**WORK TASK:** Among the entries below, tally the lines that include "Answer", and give the number alone.
=======
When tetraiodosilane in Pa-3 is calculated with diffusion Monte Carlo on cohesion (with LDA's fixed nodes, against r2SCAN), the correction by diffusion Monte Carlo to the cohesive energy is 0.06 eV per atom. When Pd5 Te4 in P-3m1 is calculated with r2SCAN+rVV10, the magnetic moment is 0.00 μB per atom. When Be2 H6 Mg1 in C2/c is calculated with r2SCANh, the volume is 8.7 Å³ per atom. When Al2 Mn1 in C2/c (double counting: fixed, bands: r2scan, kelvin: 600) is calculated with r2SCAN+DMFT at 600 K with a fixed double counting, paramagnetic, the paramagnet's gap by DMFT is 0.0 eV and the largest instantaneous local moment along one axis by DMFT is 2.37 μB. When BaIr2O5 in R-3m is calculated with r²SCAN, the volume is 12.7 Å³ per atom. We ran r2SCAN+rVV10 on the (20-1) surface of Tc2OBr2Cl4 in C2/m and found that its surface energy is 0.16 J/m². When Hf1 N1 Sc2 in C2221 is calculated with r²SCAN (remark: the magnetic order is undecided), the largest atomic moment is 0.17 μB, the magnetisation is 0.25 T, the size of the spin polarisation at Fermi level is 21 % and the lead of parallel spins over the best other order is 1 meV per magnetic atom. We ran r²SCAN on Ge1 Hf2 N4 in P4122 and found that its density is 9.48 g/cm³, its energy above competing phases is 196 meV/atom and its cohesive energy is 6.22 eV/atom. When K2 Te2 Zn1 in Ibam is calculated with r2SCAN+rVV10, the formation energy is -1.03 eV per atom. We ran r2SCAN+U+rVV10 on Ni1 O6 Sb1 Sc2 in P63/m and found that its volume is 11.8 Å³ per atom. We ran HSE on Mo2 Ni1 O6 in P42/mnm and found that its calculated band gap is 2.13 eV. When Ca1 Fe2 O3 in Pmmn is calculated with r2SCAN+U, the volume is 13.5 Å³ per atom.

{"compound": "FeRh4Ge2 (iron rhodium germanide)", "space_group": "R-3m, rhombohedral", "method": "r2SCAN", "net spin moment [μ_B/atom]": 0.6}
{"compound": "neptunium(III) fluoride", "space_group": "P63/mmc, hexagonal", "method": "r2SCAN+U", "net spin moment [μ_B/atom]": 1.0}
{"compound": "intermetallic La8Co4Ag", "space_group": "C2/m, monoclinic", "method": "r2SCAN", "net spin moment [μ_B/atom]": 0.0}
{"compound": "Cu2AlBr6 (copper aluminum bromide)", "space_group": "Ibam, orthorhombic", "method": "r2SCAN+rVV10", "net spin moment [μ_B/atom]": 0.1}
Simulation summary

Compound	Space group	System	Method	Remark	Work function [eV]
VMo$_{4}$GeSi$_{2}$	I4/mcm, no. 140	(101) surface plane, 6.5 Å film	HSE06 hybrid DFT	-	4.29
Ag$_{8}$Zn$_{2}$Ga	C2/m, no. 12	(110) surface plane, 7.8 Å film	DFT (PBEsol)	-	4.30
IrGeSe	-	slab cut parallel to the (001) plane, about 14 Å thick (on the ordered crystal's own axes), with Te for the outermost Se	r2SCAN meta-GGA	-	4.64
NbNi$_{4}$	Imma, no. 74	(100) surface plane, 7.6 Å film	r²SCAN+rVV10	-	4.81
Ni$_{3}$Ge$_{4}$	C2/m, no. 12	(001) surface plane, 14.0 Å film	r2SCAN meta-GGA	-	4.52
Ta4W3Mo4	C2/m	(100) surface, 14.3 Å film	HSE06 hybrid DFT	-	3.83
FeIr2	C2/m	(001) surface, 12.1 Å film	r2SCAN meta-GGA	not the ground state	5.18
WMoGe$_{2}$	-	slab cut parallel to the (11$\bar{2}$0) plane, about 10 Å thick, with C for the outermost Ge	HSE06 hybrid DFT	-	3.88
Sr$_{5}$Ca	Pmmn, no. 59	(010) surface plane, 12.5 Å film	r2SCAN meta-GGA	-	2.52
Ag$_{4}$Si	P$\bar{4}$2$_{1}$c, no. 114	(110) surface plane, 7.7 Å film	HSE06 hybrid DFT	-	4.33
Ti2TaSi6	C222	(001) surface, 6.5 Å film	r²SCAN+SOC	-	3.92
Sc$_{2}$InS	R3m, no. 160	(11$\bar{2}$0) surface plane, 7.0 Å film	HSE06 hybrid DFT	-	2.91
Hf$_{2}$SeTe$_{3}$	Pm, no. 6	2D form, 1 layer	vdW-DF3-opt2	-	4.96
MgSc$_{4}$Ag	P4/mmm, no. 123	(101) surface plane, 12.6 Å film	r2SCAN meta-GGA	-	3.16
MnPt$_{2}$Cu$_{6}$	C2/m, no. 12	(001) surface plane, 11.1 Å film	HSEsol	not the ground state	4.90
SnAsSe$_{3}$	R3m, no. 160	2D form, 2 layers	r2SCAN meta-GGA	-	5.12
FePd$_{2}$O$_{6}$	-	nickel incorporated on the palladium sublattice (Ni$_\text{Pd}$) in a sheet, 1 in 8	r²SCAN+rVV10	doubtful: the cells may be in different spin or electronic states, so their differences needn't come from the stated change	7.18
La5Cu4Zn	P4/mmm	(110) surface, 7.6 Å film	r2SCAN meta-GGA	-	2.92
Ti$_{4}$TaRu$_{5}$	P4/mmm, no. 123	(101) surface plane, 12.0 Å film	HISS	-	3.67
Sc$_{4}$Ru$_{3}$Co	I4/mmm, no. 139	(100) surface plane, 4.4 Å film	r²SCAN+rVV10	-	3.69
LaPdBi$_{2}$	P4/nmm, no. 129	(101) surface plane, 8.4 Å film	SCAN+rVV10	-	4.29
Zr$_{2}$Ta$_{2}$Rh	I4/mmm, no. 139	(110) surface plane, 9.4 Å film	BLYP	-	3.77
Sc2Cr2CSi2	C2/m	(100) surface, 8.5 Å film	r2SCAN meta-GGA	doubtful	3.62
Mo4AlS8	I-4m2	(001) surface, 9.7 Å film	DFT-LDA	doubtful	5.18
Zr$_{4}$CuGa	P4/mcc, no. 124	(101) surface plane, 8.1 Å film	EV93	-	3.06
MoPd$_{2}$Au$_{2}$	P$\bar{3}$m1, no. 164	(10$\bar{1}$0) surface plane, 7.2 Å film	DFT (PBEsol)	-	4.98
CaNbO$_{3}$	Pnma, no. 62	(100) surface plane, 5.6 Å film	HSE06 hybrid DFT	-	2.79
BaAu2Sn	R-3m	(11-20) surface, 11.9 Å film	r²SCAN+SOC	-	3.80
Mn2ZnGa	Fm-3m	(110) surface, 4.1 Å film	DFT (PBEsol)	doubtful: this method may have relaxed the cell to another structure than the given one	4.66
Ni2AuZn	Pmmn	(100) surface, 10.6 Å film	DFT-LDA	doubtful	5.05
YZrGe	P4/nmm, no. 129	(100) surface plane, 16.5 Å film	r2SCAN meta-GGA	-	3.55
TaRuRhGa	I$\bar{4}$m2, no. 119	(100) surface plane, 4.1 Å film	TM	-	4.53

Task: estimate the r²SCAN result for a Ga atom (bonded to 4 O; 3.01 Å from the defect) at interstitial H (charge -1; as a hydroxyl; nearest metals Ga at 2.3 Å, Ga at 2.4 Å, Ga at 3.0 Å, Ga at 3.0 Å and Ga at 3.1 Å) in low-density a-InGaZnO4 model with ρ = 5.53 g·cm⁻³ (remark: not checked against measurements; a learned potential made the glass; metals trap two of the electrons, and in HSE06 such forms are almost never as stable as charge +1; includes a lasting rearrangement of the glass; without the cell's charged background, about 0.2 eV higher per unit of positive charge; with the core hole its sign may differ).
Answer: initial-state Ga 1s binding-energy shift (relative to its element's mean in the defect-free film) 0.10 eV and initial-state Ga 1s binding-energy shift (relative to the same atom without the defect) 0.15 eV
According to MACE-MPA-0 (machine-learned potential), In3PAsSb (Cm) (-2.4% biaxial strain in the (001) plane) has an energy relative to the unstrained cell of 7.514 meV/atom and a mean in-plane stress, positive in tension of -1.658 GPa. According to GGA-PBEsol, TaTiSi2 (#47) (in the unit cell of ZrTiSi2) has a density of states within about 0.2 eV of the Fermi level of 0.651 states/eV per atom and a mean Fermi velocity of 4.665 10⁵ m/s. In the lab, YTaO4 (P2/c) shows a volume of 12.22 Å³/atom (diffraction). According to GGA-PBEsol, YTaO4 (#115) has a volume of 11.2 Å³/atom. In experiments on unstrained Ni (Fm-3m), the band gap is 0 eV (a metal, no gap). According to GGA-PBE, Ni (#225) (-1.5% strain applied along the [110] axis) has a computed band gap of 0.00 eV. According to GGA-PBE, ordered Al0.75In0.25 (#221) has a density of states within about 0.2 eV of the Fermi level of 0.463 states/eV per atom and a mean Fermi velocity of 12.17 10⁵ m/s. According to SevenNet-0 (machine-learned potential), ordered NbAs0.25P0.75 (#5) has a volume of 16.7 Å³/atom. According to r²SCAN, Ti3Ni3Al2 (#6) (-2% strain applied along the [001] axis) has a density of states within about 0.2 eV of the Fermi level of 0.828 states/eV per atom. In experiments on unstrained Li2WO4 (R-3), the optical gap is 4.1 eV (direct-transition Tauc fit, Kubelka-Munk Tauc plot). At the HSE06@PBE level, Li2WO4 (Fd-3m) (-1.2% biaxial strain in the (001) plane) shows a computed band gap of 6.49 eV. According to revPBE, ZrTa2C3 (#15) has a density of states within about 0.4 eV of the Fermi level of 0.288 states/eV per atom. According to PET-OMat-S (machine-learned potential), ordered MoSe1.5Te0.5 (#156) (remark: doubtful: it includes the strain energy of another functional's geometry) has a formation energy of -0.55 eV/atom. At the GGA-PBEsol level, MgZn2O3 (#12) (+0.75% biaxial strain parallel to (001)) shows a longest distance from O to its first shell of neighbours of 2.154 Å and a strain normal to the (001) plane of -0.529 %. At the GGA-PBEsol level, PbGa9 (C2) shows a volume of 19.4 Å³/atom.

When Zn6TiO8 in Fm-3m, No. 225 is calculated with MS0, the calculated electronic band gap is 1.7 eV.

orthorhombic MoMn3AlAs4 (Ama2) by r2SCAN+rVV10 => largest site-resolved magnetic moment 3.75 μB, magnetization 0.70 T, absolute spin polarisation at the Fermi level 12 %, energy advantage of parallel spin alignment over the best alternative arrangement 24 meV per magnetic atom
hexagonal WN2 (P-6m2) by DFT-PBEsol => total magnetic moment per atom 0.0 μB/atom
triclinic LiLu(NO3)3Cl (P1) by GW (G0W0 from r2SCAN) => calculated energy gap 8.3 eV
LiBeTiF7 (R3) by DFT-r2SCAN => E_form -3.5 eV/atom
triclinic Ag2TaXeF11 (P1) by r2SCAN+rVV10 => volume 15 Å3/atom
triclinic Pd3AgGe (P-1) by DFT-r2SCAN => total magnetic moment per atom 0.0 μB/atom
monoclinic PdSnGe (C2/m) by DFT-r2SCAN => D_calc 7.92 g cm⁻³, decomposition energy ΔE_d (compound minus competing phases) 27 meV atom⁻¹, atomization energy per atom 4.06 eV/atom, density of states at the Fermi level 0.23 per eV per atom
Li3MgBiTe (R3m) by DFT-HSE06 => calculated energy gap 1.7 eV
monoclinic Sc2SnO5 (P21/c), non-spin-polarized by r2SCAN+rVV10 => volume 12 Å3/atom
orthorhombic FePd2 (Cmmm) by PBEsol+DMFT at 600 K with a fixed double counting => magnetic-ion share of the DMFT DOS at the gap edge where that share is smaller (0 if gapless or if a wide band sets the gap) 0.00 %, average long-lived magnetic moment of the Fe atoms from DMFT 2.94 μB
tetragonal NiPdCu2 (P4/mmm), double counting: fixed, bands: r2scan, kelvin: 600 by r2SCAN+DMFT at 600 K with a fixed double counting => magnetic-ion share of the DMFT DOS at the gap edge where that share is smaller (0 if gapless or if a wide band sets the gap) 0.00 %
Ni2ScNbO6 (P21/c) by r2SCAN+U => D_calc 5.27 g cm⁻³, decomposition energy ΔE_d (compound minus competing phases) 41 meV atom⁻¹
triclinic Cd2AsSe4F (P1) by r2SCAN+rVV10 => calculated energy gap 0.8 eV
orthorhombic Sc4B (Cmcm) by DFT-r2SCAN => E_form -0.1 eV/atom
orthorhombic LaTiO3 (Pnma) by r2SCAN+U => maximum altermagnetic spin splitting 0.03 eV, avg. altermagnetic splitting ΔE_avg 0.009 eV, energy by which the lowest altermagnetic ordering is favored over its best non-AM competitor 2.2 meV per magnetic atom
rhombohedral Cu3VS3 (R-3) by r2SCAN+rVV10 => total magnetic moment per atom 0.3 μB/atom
=======
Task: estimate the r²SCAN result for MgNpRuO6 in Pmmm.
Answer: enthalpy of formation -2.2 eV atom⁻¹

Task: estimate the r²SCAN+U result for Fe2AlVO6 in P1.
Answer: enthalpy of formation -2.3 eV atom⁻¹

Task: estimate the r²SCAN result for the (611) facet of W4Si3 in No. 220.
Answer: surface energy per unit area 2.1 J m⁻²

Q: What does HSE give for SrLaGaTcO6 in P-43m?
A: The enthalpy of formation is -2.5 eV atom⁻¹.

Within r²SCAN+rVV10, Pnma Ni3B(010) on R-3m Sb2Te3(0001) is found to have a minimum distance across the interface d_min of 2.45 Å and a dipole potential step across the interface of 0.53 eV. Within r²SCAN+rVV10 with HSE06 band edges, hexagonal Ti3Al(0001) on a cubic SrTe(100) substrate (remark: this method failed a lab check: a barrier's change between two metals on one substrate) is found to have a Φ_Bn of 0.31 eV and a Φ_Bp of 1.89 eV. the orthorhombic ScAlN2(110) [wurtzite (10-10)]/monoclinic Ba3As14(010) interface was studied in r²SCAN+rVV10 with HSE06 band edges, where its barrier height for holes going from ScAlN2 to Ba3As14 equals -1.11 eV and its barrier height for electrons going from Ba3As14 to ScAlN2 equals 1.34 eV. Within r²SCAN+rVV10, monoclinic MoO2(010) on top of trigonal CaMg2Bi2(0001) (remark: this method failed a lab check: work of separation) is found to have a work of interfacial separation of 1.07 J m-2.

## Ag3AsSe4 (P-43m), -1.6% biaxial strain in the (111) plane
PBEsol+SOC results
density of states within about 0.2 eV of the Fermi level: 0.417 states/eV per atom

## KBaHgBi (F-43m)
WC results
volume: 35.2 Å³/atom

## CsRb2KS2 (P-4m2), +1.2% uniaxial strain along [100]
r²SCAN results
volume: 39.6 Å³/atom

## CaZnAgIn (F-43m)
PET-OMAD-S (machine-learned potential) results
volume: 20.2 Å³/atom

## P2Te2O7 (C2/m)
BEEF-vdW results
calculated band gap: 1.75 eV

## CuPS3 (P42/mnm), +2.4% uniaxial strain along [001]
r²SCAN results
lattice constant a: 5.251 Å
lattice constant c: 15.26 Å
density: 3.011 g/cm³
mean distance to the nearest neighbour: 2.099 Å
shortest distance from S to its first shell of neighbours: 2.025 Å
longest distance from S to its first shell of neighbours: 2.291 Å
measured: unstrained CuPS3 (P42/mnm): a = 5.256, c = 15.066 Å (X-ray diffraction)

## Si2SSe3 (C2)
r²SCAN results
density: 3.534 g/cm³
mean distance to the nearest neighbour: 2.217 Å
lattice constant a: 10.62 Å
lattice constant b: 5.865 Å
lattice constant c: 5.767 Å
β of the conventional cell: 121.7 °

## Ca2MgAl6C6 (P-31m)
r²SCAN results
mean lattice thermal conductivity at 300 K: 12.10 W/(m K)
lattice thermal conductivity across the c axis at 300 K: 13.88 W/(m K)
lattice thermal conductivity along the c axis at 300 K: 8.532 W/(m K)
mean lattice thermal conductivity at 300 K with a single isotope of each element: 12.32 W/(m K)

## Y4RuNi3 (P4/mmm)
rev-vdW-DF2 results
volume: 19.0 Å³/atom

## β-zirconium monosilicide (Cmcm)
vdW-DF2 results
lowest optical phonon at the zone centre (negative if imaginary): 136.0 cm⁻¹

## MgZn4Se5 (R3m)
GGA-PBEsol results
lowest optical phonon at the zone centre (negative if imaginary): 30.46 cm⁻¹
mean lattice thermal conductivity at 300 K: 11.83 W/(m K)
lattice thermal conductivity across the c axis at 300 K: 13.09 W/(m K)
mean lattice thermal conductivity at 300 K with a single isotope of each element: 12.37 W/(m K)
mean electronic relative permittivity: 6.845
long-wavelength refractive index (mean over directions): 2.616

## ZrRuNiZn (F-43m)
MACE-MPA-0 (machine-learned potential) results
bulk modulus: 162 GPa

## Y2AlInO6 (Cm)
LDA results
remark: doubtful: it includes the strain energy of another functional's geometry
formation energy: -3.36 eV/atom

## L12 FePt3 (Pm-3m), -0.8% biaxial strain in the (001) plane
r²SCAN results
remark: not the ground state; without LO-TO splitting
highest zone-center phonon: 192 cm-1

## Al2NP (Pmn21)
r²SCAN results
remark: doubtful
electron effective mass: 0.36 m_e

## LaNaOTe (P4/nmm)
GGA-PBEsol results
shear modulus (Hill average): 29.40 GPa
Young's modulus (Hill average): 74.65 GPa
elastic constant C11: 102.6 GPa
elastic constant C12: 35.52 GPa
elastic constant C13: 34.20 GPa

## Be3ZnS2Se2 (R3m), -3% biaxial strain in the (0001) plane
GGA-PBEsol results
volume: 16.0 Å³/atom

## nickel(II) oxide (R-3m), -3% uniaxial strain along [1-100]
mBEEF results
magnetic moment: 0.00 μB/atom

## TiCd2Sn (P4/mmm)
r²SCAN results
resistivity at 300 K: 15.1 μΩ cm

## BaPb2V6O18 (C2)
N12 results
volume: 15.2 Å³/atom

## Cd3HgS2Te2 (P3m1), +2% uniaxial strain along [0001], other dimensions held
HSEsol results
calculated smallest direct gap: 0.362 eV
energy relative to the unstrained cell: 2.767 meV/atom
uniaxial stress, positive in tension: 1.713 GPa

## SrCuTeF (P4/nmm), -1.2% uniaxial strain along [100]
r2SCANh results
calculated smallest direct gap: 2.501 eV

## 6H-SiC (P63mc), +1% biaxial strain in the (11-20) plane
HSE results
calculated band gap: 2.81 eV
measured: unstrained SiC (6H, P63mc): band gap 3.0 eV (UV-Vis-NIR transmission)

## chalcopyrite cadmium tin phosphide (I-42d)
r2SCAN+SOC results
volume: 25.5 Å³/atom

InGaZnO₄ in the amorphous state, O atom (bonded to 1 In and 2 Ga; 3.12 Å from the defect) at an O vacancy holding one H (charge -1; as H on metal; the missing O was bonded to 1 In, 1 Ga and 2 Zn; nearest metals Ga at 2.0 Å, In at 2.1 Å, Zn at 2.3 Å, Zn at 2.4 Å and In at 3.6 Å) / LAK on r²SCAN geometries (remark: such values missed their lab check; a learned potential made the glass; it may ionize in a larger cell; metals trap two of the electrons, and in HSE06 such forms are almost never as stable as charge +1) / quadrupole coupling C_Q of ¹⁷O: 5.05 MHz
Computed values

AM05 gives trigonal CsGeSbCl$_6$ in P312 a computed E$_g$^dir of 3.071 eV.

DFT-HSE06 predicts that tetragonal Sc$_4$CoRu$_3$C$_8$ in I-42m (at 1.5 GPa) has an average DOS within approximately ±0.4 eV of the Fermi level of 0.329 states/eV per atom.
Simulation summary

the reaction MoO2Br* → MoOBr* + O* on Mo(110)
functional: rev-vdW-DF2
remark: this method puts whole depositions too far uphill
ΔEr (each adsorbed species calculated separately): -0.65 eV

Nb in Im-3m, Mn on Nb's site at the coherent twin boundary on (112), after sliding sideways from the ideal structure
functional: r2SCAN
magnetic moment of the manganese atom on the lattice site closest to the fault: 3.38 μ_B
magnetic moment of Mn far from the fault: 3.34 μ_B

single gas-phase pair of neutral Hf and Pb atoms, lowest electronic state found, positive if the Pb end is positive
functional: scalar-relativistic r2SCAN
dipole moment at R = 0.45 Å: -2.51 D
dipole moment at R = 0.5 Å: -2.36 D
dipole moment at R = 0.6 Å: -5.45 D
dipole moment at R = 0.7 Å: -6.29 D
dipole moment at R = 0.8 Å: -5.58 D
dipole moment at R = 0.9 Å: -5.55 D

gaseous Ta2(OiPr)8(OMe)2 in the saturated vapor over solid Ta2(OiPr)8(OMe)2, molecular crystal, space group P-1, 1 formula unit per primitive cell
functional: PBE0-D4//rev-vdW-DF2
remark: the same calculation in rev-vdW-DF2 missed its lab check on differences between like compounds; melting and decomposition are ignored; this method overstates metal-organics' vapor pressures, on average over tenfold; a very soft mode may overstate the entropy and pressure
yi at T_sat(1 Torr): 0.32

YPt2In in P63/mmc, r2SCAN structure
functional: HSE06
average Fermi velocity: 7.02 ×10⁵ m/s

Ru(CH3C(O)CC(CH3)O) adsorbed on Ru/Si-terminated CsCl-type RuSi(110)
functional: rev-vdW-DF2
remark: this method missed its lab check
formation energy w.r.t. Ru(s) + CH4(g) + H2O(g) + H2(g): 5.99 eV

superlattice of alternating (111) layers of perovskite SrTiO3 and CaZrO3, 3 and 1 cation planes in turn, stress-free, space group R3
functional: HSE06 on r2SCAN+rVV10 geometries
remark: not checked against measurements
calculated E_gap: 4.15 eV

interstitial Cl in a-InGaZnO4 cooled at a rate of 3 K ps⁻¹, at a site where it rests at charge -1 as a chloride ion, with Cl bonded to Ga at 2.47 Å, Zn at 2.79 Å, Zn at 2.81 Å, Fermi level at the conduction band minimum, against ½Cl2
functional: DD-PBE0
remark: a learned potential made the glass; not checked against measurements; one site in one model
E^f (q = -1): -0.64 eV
=======
**COMPLETED TASK:** 4